Skipping blobs in pipeline leads to missing data in hdf5
Summary
Skipping blobs in a pipeline can lead to missed data in files after repeated hdf5 read-out.
Environment
- KM3Pipe version (
km3pipe --version
): 8.27.5 - Python version (
python --version
): 3.6.8 - OS: (
uname -a
) Linux w1037 4.15.0-50-generic #54 (closed)-Ubuntu SMP Mon May 6 18:46:08 UTC 2019 x86_64 x86_64 x86_64 GNU/Linux
Steps to reproduce
Even this minimal example is quite complex unfortunatly :-) Here is the code I'm using:
import km3pipe as kp
import numpy as np
class DummyPump(kp.Module):
""" Generate some dummy data. """
def configure(self):
self.i = 0
def process(self, blob):
blob = kp.Blob()
blob["x"] = kp.NDArray(np.ones((1, 3, 3))*self.i, h5loc="x")

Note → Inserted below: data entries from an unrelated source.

First-principles data

crystal  space group  system  theory  remark  result
MnNiF₆  R3̄, rhombohedral  -  PBEsol  -  maximum spin magnetic moment on a single atom 2.583 μB
NiBi₂F₈  C2/m, monoclinic  -  HISS  not the ground state  maximum spin magnetic moment on a single atom 1.826 μB
Pt₂Cu₃  Pm, monoclinic  neutral missing Pt atom (v_Pt) (site 1 of 4), 30-atom cell  PBEsol  -  DOS within ~0.4 eV of E_F 0.562 states/eV per atom
ordered Hf₀.₇₅Zr₀.₂₅S₁.₂₅Te₀.₇₅  Pm, monoclinic  I-on-Te substitution (I_Te) (next to 2 Hf and 1 Zr), 1 in 6  vdW-DF2  doubtful: it includes the strain energy of another functional's geometry  ΔE_sub -0.68 eV
Sc₃InAl₂N₆  C2/m, monoclinic  neutral In-on-Sc antisite defect (In_Sc) (site 2 of 2), 36-atom cell  DD-RSH-CAM  -  calculated largest E_g near the Fermi energy 2.962 eV; calculated energy gap between occupied and unoccupied states 2.962 eV
NbIr  Pmma, orthorhombic  -  HISS  -  DOS within ~0.4 eV of E_F 0.659 states/eV per atom
TiNb₂Mo  Fm3̄m, cubic  (110)-oriented surface, 4.5 Å film  r²SCAN+SOC  doubtful: it includes the strain energy of another functional's geometry  surface energy γ 2.25 J m-2
ScHf₆N₈  Fm3̄m, cubic  -  LAK  -  DOS within ~0.4 eV of E_F 0.149 states/eV per atom
Pt₂ZnSi₂  C2/m, monoclinic  -  HSE06  doubtful: it includes the strain energy of another functional's geometry  E_form -0.63 eV per atom
Ta₅Ru  Cmmm, orthorhombic  -  PET-MAD-S 1.6 (machine-learned potential)  without LO-TO splitting  highest-frequency Γ mode without LO–TO splitting 185 1/cm
Na₂PdCl₆  -  neutral Na-on-Pd antisite defect (Na_Pd) in a sheet, 36-atom cell  TPSS  -  work function φ 7.71 eV
Bi₂O₂Se  C2/c, monoclinic  (001)-oriented surface, 8.6 Å film  HISS  -  calculated band-gap energy 2.96 eV
Y₄Zn₃Al  Pmmm, orthorhombic  neutral missing Y atom (v_Y) (next to 2 Al and 6 Zn), 32-atom cell  HSEsol  -  DOS within ~0.4 eV of E_F 0.582 states/eV per atom
In3Al2NP4  Cm  -  HSE06  -  E_form -0.41 eV per atom
Ni₂Cu₇  P6̄2m, hexagonal  neutral missing Cu atom (v_Cu) (11-fold site), 27-atom cell, Ni-rich  r²SCAN  -  energy of formation 0.92 eV
CaCo₄As₂  P4₂/mnm, tetragonal  -  r²SCAN  -  DOS within ~0.4 eV of E_F 0.702 states/eV per atom; spin polarization P close to the Fermi level -44.79 %; maximum spin magnetic moment on a single atom 1.731 μB
Pd3Te8  R-3  -  PBEsol  -  DOS within ~0.4 eV of E_F 0.510 states/eV per atom
Ag₂GeSbS₄  Pmn2₁, orthorhombic  (110)-oriented surface, 10.3 Å film  LDA  doubtful: it includes the strain energy of another functional's geometry  surface energy γ 0.31 J m-2
Cs₂MnCl₄  C2/m, monoclinic  -  PBEsol  -  calculated largest E_g near the Fermi energy 2.226 eV; calculated energy gap between occupied and unoccupied states 2.226 eV
CuBO₂  I4̄2d, tetragonal  (110)-oriented surface, 6.1 Å film  HISS  -  electron affinity 2.42 eV
RbPS₃  Immm, orthorhombic  (110)-oriented surface, 16.1 Å film  r²SCAN  -  VBM depth below vacuum 5.38 eV
Fe₆CoNi  R3̄m, rhombohedral  neutral Ni-on-Fe antisite defect (Ni_Fe) (next to 3 Co, 4 Fe and 1 Ni), 32-atom cell, from the pure elements  PBEsol  -  energy of formation 0.23 eV
Ti₃Pt₄Si₄  C2/m, monoclinic  As-on-Si substitution (As_Si) (next to 6 Pt and 3 Ti), 1 in 12  r²SCAN  -  ΔE_sub 1.42 eV
La₄InTe₃  I4/mmm, tetragonal  (100)-oriented surface, 9.6 Å film  BLYP  -  DOS within ~0.2 eV of E_F 0.527 states/eV per atom
La₃Pd  -  (100)-oriented film, about 7 Å thick, with Y for the outermost La  HSE06  -  calculated band-gap energy 0.00 eV
YCuO3  Pnma  -  DD-RSH-CAM  -  calculated largest E_g near the Fermi energy 2.294 eV; calculated energy gap between occupied and unoccupied states 2.294 eV
LaYBiTe  R3m  -  LDA  -  DOS within ~0.4 eV of E_F 0.410 states/eV per atom
VNi₄Ga  P1̄, triclinic  -  BEEF-vdW  -  cell volume per atom 11.8 Å3/atom
HgGe₂S₂  R3̄m, rhombohedral  -  HSEsol  -  calculated direct band gap 0.992 eV
pyrochlore In₂Si₂O₇  -  As-on-O substitution (As_O) (4-fold site), 1 in 28  r²SCAN  -  average distance from the impurity site to the 4 nearest atoms 2.356 Å; relative change in volume per atom 5.181 %
CsSc₃Cu₂Te₆  C2/m, monoclinic  neutral missing Te atom (v_Te) (next to 4 Sc), 36-atom cell  HSE06  doubtful: the moment doesn't fit the electron count, so bands are partly filled on this k-mesh  calculated largest E_g near the Fermi energy 0.472 eV; calculated energy gap between occupied and unoccupied states 0.000 eV; total magnetization of the cell 1.25 μB; maximum spin magnetic moment on a single atom 0.138 μB
Ag₂Cu₃Al₂  P3m1, trigonal  Pd-on-Ag substitution (Pd_Ag) (next to 9 Ag and 3 Al), 6.25% Pd  SCAN+rVV10  doubtful: differences from other cells or methods may come from unequal k-meshes, smearings or other settings  DOS within ~0.4 eV of E_F 0.249 states/eV per atom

blob["y"] = kp.Table.from_dict({"aa": self.i * 2.}, h5loc="y")
self.i += 1
return blob
class Skipper(kp.Module):
""" Skip the third blob. """
def configure(self):
self.i = 0
def process(self, blob):
self.i += 1
if self.i == 2:
self.cprint("skipped")
return
else:
return blob
def gen(outfile, infile=None, skip_one_blob=False):
pipe = kp.Pipeline()
if infile is None:
pipe.attach(DummyPump)
else:
pipe.attach(kp.io.HDF5Pump, filename=infile)
if skip_one_blob:
pipe.attach(Skipper)
pipe.attach(kp.io.HDF5Sink, filename=outfile)
pipe.drain(5)
Step 1
First, I generate a h5file using the DummyPump containing a Ndarray ("x") and a Table ("y") with this: gen("base.h5")
.
The file looks like this:
ptdump base.h5
/ (RootGroup) 'KM3NeT'
/group_info (Table(5,), fletcher32, shuffle, zlib(5)) 'Group Info'
/x (EArray(5, 3, 3), fletcher32, shuffle, zlib(5)) 'Unnamed NDArray'
/x_indices (Table(5,), fletcher32, shuffle, zlib(5)) 'Indices'
/y (Table(5,), fletcher32, shuffle, zlib(5)) 'Generic Table'
Step 2
Next, I read in this file but skip blob number 3 using the Skipper with this:
gen("skipped.h5", infile="base.h5", skip_one_blob=True)
.
The file looks like this:
ptdump skipped.h5
/ (RootGroup) 'KM3NeT'
/group_info (Table(4,), fletcher32, shuffle, zlib(5)) 'GroupInfo'
/x (EArray(4, 3, 3), fletcher32, shuffle, zlib(5)) 'Unnamed NDArray'
/x_indices (Table(4,), fletcher32, shuffle, zlib(5)) 'Indices'
/y (Table(4,), fletcher32, shuffle, zlib(5)) 'Y'
The group_id/indices look like this:
import h5py
f = h5py.File("skipped.h5", "r")
f["x_indices"]["index"]
# --> array([0, 1, 2, 3])
f["y"]["group_id"]
# --> array([0, 2, 3, 4])
Step 3
Next, i simply read the skipped file in with the hdf5 pump and write it again immediatly with the sink like this:
gen("read_again.h5", "skipped.h5")
ptdump reveals that the resulting file has still 4 lines for y (as it should be) but only 3 lines for x:
ptdump read_again.h5
/ (RootGroup) 'KM3NeT'
/group_info (Table(4,), fletcher32, shuffle, zlib(5)) 'GroupInfo'
/x (EArray(3, 3, 3), fletcher32, shuffle, zlib(5)) 'Unnamed NDArray'
/x_indices (Table(3,), fletcher32, shuffle, zlib(5)) 'Indices'
/y (Table(4,), fletcher32, shuffle, zlib(5)) 'Y'
Is this intended? Becuase this seems to me that one entry in x got dropped for no reason...